- **DOCUMENT TEXT**
● ● ● ● ●

3. Prophecies and Apocalyptic Visions
Perhaps the most controversial aspect of Dawud’s thesis is his reinterpretation of biblical apocalyptic literature. He argues that the “Son of Man” described in texts like the Book of Daniel and other visionary writings more accurately describe the life, mission, and characteristics of Prophet Muhammad. From global impact and moral authority to the establishment of divine law and finality of prophecy, Dawud asserts that Muhammad uniquely fulfills these prophetic descriptions—traits which, he argues, are not fully manifested in the life of Jesus.
4. A Historical Reassessment
In the concluding sections of his book, Dawud posits that the early Church engaged in what he terms a “policy and cunning propaganda” to align Jesus with the Messianic expectations surrounding the “Son of Man”. He contends that Jesus himself never claimed this identity, and that it was the later ecclesiastical narrative that retroactively applied the title to him in order to appeal to Jewish expectations of a coming Messiah. Instead, Dawud believes that Jesus deliberately left the title unclaimed, reserving it for the true fulfillment of the prophecy—Prophet Muhammad.
Conclusion
Prof. Abdul Ahad Dawud’s Muhammad in the Bible offers a radical re-examination of long-held beliefs within Christian theology. By reinterpreting the “Son of Man” through a Qur’anic and historical lens, Dawud challenges readers to rethink the identity of the prophetic figure awaited in Jewish and Christian tradition. Whether one agrees or disagrees with his conclusions, his work remains a thought-provoking contribution to interfaith dialogue and comparative theology.
Does the phrase “the night visions” in Daniel 7 refer to Muhammad’s Night Journey?
How do some argue that the phrase “the night visions” in Daniel 7, verse 13 refers to Muhammad’s Night Journey to the seventh heaven to meet God instead of Jesus, whose ascension did not occur at night?
Some argue that the phrase “the night visions” in Daniel 7, verse 13, refers to Muhammad’s Night ( الإسراء والمعراج) rather than Jesus’ ascension based on the following points:
1. The term “night visions” directly suggests an event that takes place at night. Muhammad’s Night Journey, which is said to have occurred during the night, aligns with this description. In contrast, Jesus’ ascension is generally not described as happening at night in Christian texts.
2. According to Islamic tradition, during the Isra, Muhammad traveled from Mecca to Jerusalem and then ascended through the heavens in the Mi’raj. He is described as having profound spiritual experiences, meeting past prophets, and ultimately coming into the presence of God.
In Daniel 7, verses 13 to 14, “one like a son of man” is seen coming with the clouds of heaven and approaching the “Ancient of Days” (interpreted by scholars as God). This imagery of traveling through the heavens and meeting a divine figure has parallels with Muhammad’s Night Journey.
3. The mention of the “clouds of heaven” could be metaphorically linked to the ethereal and divine nature of Muhammad’s ascent through the heavens, which is a central element in the Night Journey narrative.

● ● ● ● ●

- **WORK INSTRUCTIONS**
For each statement, please say yes or no as to whether it agrees with the text on the “Son of Man” and the night visions, and quote the deciding words exactly: (a) Dawud contends that Jesus himself claimed to be the “Son of Man”; (b) in Islamic tradition, Muhammad went from Mecca to Jerusalem before ascending through the heavens; (c) Christian texts generally describe the ascension of Jesus as taking place at night.

- **DATA SHOWN**

● ● ● ● ●

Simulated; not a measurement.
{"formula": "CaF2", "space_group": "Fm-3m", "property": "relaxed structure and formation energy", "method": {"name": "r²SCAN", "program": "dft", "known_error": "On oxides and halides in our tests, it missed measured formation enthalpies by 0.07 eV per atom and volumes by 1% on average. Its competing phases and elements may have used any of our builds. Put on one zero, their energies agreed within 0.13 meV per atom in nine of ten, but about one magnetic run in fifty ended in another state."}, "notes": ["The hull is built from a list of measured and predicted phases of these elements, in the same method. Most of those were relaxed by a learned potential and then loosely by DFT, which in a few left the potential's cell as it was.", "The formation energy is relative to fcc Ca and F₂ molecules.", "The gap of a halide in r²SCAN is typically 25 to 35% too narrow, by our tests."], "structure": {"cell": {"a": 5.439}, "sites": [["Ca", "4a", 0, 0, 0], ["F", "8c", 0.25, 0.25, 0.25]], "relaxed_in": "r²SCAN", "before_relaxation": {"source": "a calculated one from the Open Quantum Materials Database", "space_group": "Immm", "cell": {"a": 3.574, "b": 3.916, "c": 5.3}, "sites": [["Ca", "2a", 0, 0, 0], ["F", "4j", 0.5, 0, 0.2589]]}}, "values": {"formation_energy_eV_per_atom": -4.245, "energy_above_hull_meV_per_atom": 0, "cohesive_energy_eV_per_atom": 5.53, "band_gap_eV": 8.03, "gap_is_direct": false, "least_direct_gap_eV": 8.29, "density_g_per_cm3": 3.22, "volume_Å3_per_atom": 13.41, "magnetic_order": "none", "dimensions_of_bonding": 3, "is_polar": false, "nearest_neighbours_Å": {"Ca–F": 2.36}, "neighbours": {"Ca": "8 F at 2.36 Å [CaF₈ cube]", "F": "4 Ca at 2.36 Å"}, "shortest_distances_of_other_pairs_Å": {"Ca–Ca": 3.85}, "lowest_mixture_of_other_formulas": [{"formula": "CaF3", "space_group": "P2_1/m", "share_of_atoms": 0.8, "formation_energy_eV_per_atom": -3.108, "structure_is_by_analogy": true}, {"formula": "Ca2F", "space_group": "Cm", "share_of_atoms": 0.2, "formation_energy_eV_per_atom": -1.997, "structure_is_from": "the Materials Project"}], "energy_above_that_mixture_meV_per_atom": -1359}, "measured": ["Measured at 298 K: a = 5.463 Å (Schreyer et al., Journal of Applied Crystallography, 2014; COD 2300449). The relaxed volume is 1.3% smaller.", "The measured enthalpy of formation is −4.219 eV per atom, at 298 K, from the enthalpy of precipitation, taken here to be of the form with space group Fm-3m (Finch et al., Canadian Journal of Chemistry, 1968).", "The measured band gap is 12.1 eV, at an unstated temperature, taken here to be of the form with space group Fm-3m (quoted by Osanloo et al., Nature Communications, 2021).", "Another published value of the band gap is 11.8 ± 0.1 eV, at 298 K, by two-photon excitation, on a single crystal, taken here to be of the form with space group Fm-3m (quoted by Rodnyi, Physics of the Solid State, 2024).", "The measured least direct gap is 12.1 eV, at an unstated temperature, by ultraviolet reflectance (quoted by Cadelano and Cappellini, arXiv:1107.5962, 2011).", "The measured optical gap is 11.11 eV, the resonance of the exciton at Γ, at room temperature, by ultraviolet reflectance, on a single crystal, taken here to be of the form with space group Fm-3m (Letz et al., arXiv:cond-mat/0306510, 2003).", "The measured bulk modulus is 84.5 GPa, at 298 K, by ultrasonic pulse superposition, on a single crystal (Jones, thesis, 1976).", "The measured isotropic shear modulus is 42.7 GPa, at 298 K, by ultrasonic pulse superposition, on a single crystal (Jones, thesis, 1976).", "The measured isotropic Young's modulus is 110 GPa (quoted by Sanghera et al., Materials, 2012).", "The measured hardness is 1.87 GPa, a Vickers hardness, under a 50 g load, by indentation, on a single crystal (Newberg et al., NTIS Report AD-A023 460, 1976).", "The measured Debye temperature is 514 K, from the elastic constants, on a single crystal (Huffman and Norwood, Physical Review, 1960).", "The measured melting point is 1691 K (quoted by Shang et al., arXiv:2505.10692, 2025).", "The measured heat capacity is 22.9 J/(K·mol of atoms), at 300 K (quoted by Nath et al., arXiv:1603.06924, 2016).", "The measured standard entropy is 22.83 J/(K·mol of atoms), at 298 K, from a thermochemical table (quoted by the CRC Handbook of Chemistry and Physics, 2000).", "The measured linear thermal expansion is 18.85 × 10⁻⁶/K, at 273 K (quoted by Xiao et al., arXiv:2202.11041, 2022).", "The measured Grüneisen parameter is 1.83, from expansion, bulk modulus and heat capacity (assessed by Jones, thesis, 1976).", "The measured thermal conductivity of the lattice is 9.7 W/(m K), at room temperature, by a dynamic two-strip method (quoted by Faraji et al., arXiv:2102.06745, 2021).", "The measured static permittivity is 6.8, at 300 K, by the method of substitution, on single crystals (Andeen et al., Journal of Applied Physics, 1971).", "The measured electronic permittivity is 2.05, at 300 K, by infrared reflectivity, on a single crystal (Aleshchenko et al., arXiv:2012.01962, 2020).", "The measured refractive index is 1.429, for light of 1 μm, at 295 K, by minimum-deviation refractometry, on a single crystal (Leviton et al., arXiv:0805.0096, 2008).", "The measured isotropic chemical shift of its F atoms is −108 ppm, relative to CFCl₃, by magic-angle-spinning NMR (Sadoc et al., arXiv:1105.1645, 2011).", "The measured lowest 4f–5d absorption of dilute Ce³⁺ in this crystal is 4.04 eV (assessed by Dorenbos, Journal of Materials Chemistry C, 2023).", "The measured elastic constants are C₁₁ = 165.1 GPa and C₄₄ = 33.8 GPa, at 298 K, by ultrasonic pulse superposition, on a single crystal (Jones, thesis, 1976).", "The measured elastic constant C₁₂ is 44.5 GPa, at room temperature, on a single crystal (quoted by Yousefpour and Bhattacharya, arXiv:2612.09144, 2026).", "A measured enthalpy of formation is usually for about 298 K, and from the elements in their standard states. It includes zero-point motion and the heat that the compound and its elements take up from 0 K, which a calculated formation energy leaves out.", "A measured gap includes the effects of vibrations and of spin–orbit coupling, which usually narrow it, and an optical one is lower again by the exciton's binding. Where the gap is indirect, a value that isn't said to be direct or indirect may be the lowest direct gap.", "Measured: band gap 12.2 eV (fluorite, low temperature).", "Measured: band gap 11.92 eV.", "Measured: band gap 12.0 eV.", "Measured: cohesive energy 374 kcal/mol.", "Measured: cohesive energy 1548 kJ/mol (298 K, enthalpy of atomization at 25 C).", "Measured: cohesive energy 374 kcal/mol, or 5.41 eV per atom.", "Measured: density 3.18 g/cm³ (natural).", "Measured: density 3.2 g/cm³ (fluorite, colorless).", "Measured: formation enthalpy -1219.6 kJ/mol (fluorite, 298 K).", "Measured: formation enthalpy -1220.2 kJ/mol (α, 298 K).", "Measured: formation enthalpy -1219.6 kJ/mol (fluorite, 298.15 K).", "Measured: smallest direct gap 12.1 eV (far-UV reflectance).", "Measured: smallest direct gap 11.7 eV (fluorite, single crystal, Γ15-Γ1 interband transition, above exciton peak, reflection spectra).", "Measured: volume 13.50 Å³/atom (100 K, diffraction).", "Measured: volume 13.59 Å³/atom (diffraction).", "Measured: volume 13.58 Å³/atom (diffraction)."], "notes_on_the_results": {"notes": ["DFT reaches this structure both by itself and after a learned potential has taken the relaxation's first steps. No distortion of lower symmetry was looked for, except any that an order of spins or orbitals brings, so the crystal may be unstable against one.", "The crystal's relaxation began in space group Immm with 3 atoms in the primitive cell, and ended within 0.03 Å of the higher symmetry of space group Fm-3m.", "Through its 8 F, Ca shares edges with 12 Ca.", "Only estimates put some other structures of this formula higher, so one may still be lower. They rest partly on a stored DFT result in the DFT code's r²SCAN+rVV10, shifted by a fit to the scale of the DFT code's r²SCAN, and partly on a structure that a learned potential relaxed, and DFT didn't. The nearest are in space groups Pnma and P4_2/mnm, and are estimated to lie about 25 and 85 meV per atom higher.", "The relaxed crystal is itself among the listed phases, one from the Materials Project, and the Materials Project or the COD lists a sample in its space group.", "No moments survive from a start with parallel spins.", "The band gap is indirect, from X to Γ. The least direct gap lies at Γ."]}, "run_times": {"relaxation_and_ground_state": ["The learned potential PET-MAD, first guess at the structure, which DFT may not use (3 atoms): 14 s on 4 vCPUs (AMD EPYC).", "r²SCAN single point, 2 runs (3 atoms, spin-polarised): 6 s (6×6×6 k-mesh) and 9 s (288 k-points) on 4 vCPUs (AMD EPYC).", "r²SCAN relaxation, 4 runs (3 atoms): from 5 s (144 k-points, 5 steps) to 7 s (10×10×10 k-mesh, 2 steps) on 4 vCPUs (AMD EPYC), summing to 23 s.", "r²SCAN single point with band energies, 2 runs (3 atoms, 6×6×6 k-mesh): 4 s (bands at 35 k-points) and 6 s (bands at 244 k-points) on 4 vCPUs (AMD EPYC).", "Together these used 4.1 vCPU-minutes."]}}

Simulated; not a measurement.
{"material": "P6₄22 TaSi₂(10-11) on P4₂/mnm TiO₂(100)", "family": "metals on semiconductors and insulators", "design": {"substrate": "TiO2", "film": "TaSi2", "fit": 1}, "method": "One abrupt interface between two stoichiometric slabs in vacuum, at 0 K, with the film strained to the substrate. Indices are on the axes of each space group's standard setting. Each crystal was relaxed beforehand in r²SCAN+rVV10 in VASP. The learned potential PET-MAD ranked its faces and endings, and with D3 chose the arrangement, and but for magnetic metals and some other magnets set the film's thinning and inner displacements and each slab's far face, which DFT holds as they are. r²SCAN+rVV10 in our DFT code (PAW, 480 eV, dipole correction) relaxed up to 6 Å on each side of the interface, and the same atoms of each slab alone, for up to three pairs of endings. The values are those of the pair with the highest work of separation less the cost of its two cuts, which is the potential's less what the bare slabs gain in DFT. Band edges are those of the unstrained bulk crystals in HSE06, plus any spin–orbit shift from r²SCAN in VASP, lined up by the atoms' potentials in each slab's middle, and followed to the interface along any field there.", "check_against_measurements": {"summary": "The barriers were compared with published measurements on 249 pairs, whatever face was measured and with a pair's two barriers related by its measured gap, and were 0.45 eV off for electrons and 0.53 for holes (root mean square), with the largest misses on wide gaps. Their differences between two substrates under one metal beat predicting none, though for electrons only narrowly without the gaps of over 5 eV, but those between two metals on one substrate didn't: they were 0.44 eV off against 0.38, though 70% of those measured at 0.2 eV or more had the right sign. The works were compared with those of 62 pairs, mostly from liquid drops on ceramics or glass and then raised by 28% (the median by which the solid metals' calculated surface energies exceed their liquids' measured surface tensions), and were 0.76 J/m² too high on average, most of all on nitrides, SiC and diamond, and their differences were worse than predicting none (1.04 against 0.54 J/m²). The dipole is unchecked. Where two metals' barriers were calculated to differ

● ● ● ● ●

- **WRITTEN SOLUTION**
(a) No: “Jesus himself never claimed this identity”
(b) Yes: “Muhammad traveled from Mecca to Jerusalem and then ascended through the heavens in the Mi’raj”
(c) No: “Jesus’ ascension is generally not described as happening at night in Christian texts”